By Rich Stanton on September 13th, 2013 at 9:00 pm.
Look at that screenshot. Study it. That’s not just any ass. That is a rear view of former PC Gamer writer Richard McCormick, and a few days ago I spent at least an hour with this in my face while guiding us around the extensive coast of Altis in an assault boat. It took up so much of my screen for such a long time that I came to see it as not just a digital derriere, but an emblem of ArmA III.
Let’s find out why.
The most important, and perhaps the only, important thing about ArmA III is that it is what you make of it. Or, more likely still: it is what others will make of it for you. ArmA is all toolkit. The editor and scripting system which constitute the major part of the game, and give you access to all the AI tanks and soldiers, all the helicopters, drones, and near-future battle gadgets, is a sort of shonky masterwork of instant modding, and will be the forge in which brilliant ideas are, um, forged. As with the previous entries developers Bohemia have built a grand toybox, but done precious little with it themselves – a feeling that may be down, in large part, to a long period of alpha and beta testing of largely the same content. So the elements, the building bricks of ArmA III are one thing. And quite another is the handful of training missions, co-op scenarios, and challenges, with the promise of a campaign to follow.

**What is needed**
Do these statements agree with the ArmA III article? Answer yes or no for each, and quote exactly the words that decide it.
(a) The writer spent less than half an hour guiding the assault boat around the coast of Altis.
(b) The editor and scripting system make up the major part of the game.
(c) The training missions, co-op scenarios, and challenges are many in number.

**Stored data**
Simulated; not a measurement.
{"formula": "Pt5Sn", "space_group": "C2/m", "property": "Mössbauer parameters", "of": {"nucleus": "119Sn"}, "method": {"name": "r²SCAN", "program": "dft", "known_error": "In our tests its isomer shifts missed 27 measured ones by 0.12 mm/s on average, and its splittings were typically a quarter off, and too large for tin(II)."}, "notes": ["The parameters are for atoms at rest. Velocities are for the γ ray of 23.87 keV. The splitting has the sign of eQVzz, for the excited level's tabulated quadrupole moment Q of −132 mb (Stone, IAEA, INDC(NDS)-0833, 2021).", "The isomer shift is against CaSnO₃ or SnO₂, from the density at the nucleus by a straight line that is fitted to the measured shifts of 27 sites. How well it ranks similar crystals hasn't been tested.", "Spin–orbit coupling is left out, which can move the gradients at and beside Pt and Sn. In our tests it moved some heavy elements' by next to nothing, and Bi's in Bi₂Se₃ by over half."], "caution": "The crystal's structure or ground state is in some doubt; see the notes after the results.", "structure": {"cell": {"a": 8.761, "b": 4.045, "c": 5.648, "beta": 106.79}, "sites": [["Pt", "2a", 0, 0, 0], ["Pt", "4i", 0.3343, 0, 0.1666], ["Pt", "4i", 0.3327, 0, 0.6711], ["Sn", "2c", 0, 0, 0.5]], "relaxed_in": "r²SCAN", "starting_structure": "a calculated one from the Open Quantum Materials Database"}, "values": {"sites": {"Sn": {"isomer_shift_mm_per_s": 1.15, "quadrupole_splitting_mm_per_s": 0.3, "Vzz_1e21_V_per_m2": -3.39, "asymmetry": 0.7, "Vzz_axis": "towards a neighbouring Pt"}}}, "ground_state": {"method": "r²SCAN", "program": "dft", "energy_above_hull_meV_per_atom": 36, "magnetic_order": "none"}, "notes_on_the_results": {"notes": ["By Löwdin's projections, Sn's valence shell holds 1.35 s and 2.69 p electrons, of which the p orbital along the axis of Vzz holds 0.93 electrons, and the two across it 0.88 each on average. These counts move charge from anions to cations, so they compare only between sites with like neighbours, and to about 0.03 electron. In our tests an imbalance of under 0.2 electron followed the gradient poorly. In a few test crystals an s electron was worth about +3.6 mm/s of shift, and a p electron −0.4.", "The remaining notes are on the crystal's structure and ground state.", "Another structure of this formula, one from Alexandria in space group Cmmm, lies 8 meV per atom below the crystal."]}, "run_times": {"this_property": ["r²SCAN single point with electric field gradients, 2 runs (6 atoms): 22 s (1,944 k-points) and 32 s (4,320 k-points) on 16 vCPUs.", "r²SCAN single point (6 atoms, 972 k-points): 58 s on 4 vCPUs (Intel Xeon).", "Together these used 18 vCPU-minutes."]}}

**Problem solution**
(a) No: "I spent at least an hour with this in my face while guiding us around the extensive coast of Altis in an assault boat"
(b) Yes: "The editor and scripting system which constitute the major part of the game"
(c) No: "the handful of training missions, co-op scenarios, and challenges"